On 31/10/2019 11:04, Jeff Layton wrote:
On Thu, 2019-10-24 at 10:16 +0100, Pádraig Brady wrote:
On 09/10/2019 22:23, Pádraig Brady wrote:
On 09/10/2019 11:14, Jeff Layton wrote:
On Wed, 2019-10-09 at 10:19 +0100, Pádraig Brady wrote:
On 19/09/19 16:59, Jeff Layton wrote:
v4:
- set appropriate STATX_* bits for time_type, sort_type and
     print_block_size

v3:
- syntax cleanups. make syntax-check now passes

v2:
- add wrappers for stat_for_ino and fstat_for_ino, don't factor out loop
     detection
- style cleanups

Sorry for the delay in reviewing.

This looks good, except for the usage
of AT_STATX_DONT_SYNC when retrieving inode info.
Sure that generally doesn't change, but that
would be file system dependent, and I have seen
file systems that populate inode with counters etc.
Anyway that sort of decision would be best done
in the kernel I think, where it would have the
info whether it needs to sync for STATX_INO or not.

OK for me to push without the DONT_SYNC ?


Sure, that seems reasonable. Let me know if you need me to resend.

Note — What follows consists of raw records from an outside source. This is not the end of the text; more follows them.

First-principles data

When δ′-dititanium nitride (+3% biaxial strain in the (001) plane, other dimensions held) is calculated with DFT (LDA), the D(E) averaged from about 0.2 eV below to about 0.2 eV above EF is 0.450 states/eV per atom, the total energy per atom referenced to zero strain is 35.70 meV atom⁻¹ and the average of the two in-plane principal stresses (tension taken as positive) is 14.46 GPa.
As measured, FeSO4 (Pnma) has a volume of 11.81 Å³/atom (293 K, diffraction). When alpha-ferrous sulfate (spins alternating (010) planes) is calculated with DFT-PBE, the cell volume per atom is 12.1 Å3/atom.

DFT results

With LDA on r2SCAN+rVV10 geometries, we obtain for a freestanding HfO2 membrane with (-111) faces and 6 cation layers, derived from the monoclinic P21/c polymorph (1 substitutional Mg (Hf site, second cation layer) and 1 V_O per 44 Å² supercell, clean slab) (remark: the same calculation in r2SCAN+rVV10 missed its lab check) a segregation energy from the film's middle (negative if favorable) of -0.282 eV per Mg.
DFT results

| Formula | Space group | System | Theory | Work function [eV] |
|---|---|---|---|---|
| Cu3VTe3Se | R3m | (0001) surface, ending in 3 Cu over Se | DFT-r2SCAN | 5.56 |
Formula	Symmetry	Theory	CIE 1976 lightness	CIELAB red-green coordinate a*	CIELAB b* (+ yellow, − blue)	CIELAB chroma
YSbOSe2	P4/nmm	r2SCAN+rVV10	73	8	6	10
HfZn2	P-62m	r2SCAN meta-GGA	80	-1	4	4
Zn2CuRh	I4/mmm	r2SCAN meta-GGA	79	1	8	8
Au5Cs7H2	Immm	r2SCAN meta-GGA	33	5	-13	14
TaLa5N6	C2/m	r2SCAN meta-GGA	54	-1	-6	6
InRuNiZr	F-43m	r2SCAN meta-GGA	76	-4	3	5
AlScB3	Cmcm	r2SCAN meta-GGA	70	4	2	4
Zn2EuSi2	I4/mmm	r2SCAN meta-GGA	77	0.00	1	1
AgCu2MnS4	I-42m	r2SCAN meta-GGA	54	-10	-11	15
Ti2ZrHfN4	P2/m	r2SCAN meta-GGA	90	-3	29	29
Ga4InPt3La2	P-4m2	r2SCAN meta-GGA	77	0.00	3	3
IrRu5Hf6	Immm	r2SCAN meta-GGA	74	2	4	4
Sn2Au2Y	P2_1/m	r2SCAN meta-GGA	82	-1	1	2
Ta2Si	I4/mcm	r2SCAN meta-GGA	77	-1	0.00	1
ScMg2Au	Cmcm	r2SCAN meta-GGA	84	-2	12	12
Pt8YCa3	R3m	r2SCAN meta-GGA	80	1	2	2
InNiLa	P-62m	r2SCAN meta-GGA	78	4	-1	4
InZn6Mg6	Immm	r2SCAN meta-GGA	95	0.00	0.00	0.00
Ni4TbAs2	P4_2/mnm	r2SCAN meta-GGA	74	3	5	6
khatyrkite (Al2Cu)	-	r2SCAN meta-GGA	88	-2	-3	4
AgCu7	P-1	r2SCAN meta-GGA	85	0.00	9	9
GaNi2Sc3	P4/mmm	r2SCAN meta-GGA	71	2	1	2
NbTa5	Cmmm	r2SCAN meta-GGA	69	10	-4	11
Bi4Ti3Ba	Fmmm	r2SCAN+rVV10	74	3	6	6
LaMg11Ag	C2/m	r2SCAN meta-GGA	89	3	1	3
Ni2DyP2	I4/mmm	r2SCAN meta-GGA	72	2	1	2
AlTi4C2Se	P-6m2	r2SCAN meta-GGA	73	0.00	4	4
SnPtSr	P-62m	r2SCAN meta-GGA	78	-2	9	9
ZnMg	Cmmm	r2SCAN meta-GGA	92	3	-1	3
Ni4Ge3Si	P2_1/m	r2SCAN meta-GGA	79	-1	6	6
Hg2SeS	P-4m2	r2SCAN+rVV10	62	-2	-1	3
Zn4CuSr2Si3	P-4m2	r2SCAN meta-GGA	75	-2	-2	3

{"compound": "Lu1 Zn3", "space_group": "P6_3/mmc, No. 194", "method": "r²SCAN", "net spin moment [Bohr magnetons per atom]": 0.0}
{"compound": "C4 La1 Li1", "space_group": "P4/mmm, No. 123", "method": "r²SCAN", "atomic volume [Å3/atom]": 17}
{"compound": "Ir2 Mo1 O6", "space_group": "P312, No. 149", "method": "r²SCAN", "net spin moment [Bohr magnetons per atom]": 0.0}
{"compound": "F6 Pb1 Pt1", "space_group": "R-3, No. 148", "method": "r2SCAN+rVV10", "formation energy per atom [eV atom⁻¹]": -2.0}
{"compound": "Ga1 Rb1 S6 Sn2", "space_group": "P1, No. 1", "method": "r2SCAN+rVV10", "net spin moment [Bohr magnetons per atom]": 0.0}
{"compound": "Bi1 Mn3 P3 Sr3", "space_group": "Fmmm, No. 69", "method": "r²SCAN", "formation energy per atom [eV atom⁻¹]": -1.0}
{"compound": "Ca7 Ir2 Y1", "space_group": "Cm, No. 8", "method": "GGA-PBE", "atomic volume [Å3/atom]": 33}
{"compound": "H6 Sc2 Zr1", "space_group": "I4/mmm, No. 139", "method": "r²SCAN", "atomic volume [Å3/atom]": 9}
{"compound": "Cu1 O5 V1 Y1", "space_group": "P4mm, No. 99", "method": "a learned potential, on a structure that the potential relaxed and DFT didn't", "mean atomic volume of the structure optimised with a machine-learned potential and not with DFT [Å3/atom]": 13.22, "ΔE_f with both energy and relaxation from an ML potential instead of DFT [eV atom⁻¹]": -2.379, "MLIP energy above competing phases (MLIP-relaxed structure, no DFT relaxation) [meV per atom]": 239}
{"compound": "Ir1 Rh1 Ti6", "space_group": "Pm-3, No. 200", "method": "GGA-PBE", "density [g/cm^3]": 7.65, "E_hull (compound itself excluded from the hull) [meV per atom]": 27, "E_coh per atom [eV atom⁻¹]": 6.09, "N(E_F) [per eV per atom]": 1.59}
{"compound": "LiVI3", "space_group": "R3c", "method": "HSE", "calculated energy gap [eV]": 3.2}
{"compound": "Mg1 Se1", "space_group": "P4_2/mnm, No. 136", "lab value": "Mg1 Se1 (zinc blende, F-43m): band gap 4.05 eV (300 K)", "method": "HSE", "calculated energy gap [eV]": 3.6}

First-principles data

Crystal & Space group & Case & Functional & Remark & Result \\
\hline
MgSi$_4$O$_9$ & P$\bar{1}$ & - & HSE06 & - & ΔH$_f$ -2.91 eV per atom \\
Zr$_4$Sb$_3$ & I$\bar{4}$3d & - & r2SCAN+rVV10 & - & shear modulus 61 GPa; Young's modulus E 156 GPa \\
InSnBr$_4$ & C2/m & - & r2SCAN & - & ρ$_{calc}$ 4.25 g/cm^3; formation energy with respect to competing phases 65 meV/atom; cohesive energy per atom 2.66 eV per atom \\
Cs$_2$Ba$_3$Mo$_3$Re$_2$O$_{20}$ & Cc & - & r2SCAN & - & B$_0$ 33 GPa \\
ordered Rb$_{0.5}$K$_{0.5}$Pd$_2$ & F$\bar{4}$3m & - & r2SCAN & - & B$_0$ 69 GPa \\
HfSeS & R3m & - & vdW-DF-cx & - & ΔH$_f$ -1.47 eV per atom \\
Hf$_2$ON$_2$ & P1 & - & r2SCAN & - & ΔH$_f$ -2.47 eV per atom \\
RbKHf$_4$Sb$_4$ON & P4/mmm & - & r2SCAN & - & B$_0$ 41 GPa \\
Li2As7Te12 & C2/m & - & r2SCAN & - & ΔH$_f$ -0.12 eV per atom \\
Mg$_2$Hg$_8$SeS$_9$ & P$\bar{4}$ & - & an optimally tuned hybrid (PBE-based) & - & tuned fraction of short-range exact exchange 26.7 %; spread of the Wannier function used for tuning 2.27 Å² \\
TiTaAuB & Cmcm & - & r2SCAN & - & shear modulus 123 GPa; Young's modulus E 309 GPa \\
CsThCo4Ge4 & P4/mmm & - & r2SCAN & - & ΔH$_f$ -0.26 eV per atom \\
Li$_2$CuGe & P6$_3$/mmc & - & rev-vdW-DF2 & - & ρ$_{calc}$ 4.04 g/cm^3; formation energy with respect to competing phases 67 meV/atom; DOS at E$_F$ 0.52 per eV per atom \\
K$_8$FeSb$_7$S$_{16}$ & P$\bar{1}$ & - & r2SCAN+rVV10 & - & ΔH$_f$ -0.87 eV per atom \\
Zr$_4$Tc$_7$Ge$_6$ & Im$\bar{3}$m & (1 1 0) facet & RPBE & on the Tc side of (110), with the saddle 0.26 eV below the gas & dissociative adsorption barrier of gas-phase N$_2$ (RPBE) 0.00 eV \\
LaDyO$_2$Cl$_2$ & P2$_1$/m & - & r2SCAN+rVV10 & - & volume per atom 18.0 Å³ per atom \\
LiPt$_4$Te$_4$ & P$\bar{3}$m1 & - & r2SCAN+D4 & - & net magnetization 0.00 Bohr magnetons per atom \\
Mg$_5$InSb$_4$ & P$\bar{3}$m1 & - & MS2 & - & net magnetization 0.00 Bohr magnetons per atom \\
Ni$_3$Al$_2$Si$_2$ & R$\bar{3}$m & - & r2SCAN & - & net magnetization 0.00 Bohr magnetons per atom \\
ScNb3O6 & P63/mcm & - & r2SCAN & - & ρ$_{calc}$ 5.87 g/cm^3; formation energy with respect to competing phases -46 meV/atom; cohesive energy per atom 6.99 eV per atom \\
cubic sodium tungstate & - & - & r2SCAN & - & ε$_{elec}$ from r2SCAN 2.73 \\
B2 RhAl & Pm-3m & - & r2SCAN & - & degree of current spin polarization (negative when minority-spin dominated) 0.00 %; minimum plasma energy ħω_p over all directions 4.98 eV; free-carrier plasma frequency along the direction where it is highest 4.98 eV; ρ$_{0λ}$ 17.3 10⁻¹⁶ Ω m²; resistivity–mean free path product along the most favorable axis 17.3 10⁻¹⁶ Ω m²; ρλ figure of merit along the least favorable axis 17.3 10⁻¹⁶ Ω m² \\
strontium mononitride (SrN) & C2/m & - & HSE06 & - & calculated direct gap E$_g$^dir 1.14 eV \\
BiMg$_2$V$_3$O$_{12}$ & C2/c & - & r2SCAN+U & - & net magnetization 0.00 Bohr magnetons per atom \\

compound & space group & system & method & remark & result \\
\hline
(11-20)-oriented Cs2PdTeO6 surface & P-3m1 & 9.6 Å film & r2SCAN & - & ionization potential 6.23 eV \\
FeZrBr6 & C2/m & Te on the Br site (site 2 of 2), 1 in 24 & TASK & - & net spin moment of the cell 1 μB \\
PbCdOCl2 & P21/c & - & PBEsol & - & bulk modulus 28 GPa \\
Cd4ZnO5 & R3m & - & PBEsol & - & elastic constant C44 13.23 GPa; Poisson's ratio (Hill average) 0.423; longitudinal speed of sound in a polycrystal 4.495 km/s; transverse speed of sound in a polycrystal 1.639 km/s; elastic Debye temperature 223.8 K \\
(11-20)-oriented CdZn3Se2Te2 surface & R3m & 10.5 Å film & r2SCAN & - & electron affinity 3.73 eV \\
Mn12Si3Ge & Pm-3m & - & PBEsol & doubtful & volume 10.9 Å³ per atom \\
ZrCo3Si2 & P6/mmm & neutral antisite Co on the Zr sublattice, 36-atom cell & r2SCAN & - & density of states within about 0.4 eV of the Fermi level 0.592 states/eV per atom; spin polarisation near the Fermi level -10.15 %; net spin moment of the cell 2.215 μB; largest spin moment on one atom 1.904 μB \\
Zn2SSe & Pmc21 & neutral Se vacancy (site 2 of 2), 32-atom cell, from the pure elements & PBEsol & - & defect formation energy 3.20 eV \\
(11-20)-oriented Cd2HgS3 surface & P3m1 & 8.3 Å film & SCAN & - & ionization potential 6.10 eV \\
(110)-oriented Mg4ZrZn5 surface & P4/mmm & 9.1 Å film & PBEsol & - & surface energy 1.01 J/m² \\
CaMnF6 & C2/m & (010) surface, 8.6 Å film & r²SCAN+rVV10 & doubtful: it includes the strain energy of another functional's geometry & surface energy 0.70 J/m² \\
ilmenite-type ZnSnO3 & R-3 & (11-20) surface, 8.0 Å film & PBEsol & - & electron affinity 5.61 eV \\
Ca2Au3InGa4 & P-4m2 & Cd substituting for Ga (site 1 of 3), 12.5% Cd & PBEsol & - & density of states within about 0.4 eV of the Fermi level 0.414 states/eV per atom \\
AgTlGeF6 & F-43m & neutral Ge-on-Ag antisite, 36-atom cell & WC & - & calculated widest gap near the Fermi level 3.029 eV; calculated gap between filled and empty levels 0.000 eV \\
Hf2InAl & P4/mmm & - & r2SCAN & - & bulk modulus 112 GPa \\
Pd2Ni2GeSi & P4mm & neutral antisite Si on the Pd sublattice (next to 4 Ge, 4 Ni, 4 Pd and 1 Si), 24-atom cell & r2SCAN & - & mean outward shift of the defect site's first shell of neighbours 0.030 Å; largest shift of a host atom 0.405 Å \\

Pushed without AT_STATX_DONT_SYNC.
Also added the new statx.h to noinst_HEADERS,
and used our _GL_ATTRIBUTE_PURE define rather than
the less portable __attribute__.

https://git.sv.gnu.org/gitweb/?p=coreutils.git;a=commitdiff;h=a99ab26

FYI I see this is causing issues with docker images (possibly due to seccomp).
https://bugzilla.redhat.com/show_bug.cgi?id=1760300
(There is a bug tracking the kernel issue but it's not publicly accessible.)

  From scanning the comments it seems that once statx() is called
state is messed up, so that having ls fall back from statx() to stat()
wouldn't help in this case. So the assumption that whatever libc providing
statx() does appropriate fallback to stat() is probably still valid.


Yep, this seems like it's probably a seccomp bug. We were going to put
these patches into Fedora 31's coreutils, but reverted the patches until
this is resolved. Hopefully they'll nail down the problem soob.

Jeff I don't have access to the kernel bug tracking this issue:
https://bugzilla.redhat.com/show_bug.cgi?id=1762578
Could you give a summary of the current state?
Am I correct in thinking that if statx() returns 2,
then it would be futile to notice that and fall back to stat()
as state is messed up causing future stat() calls to fail?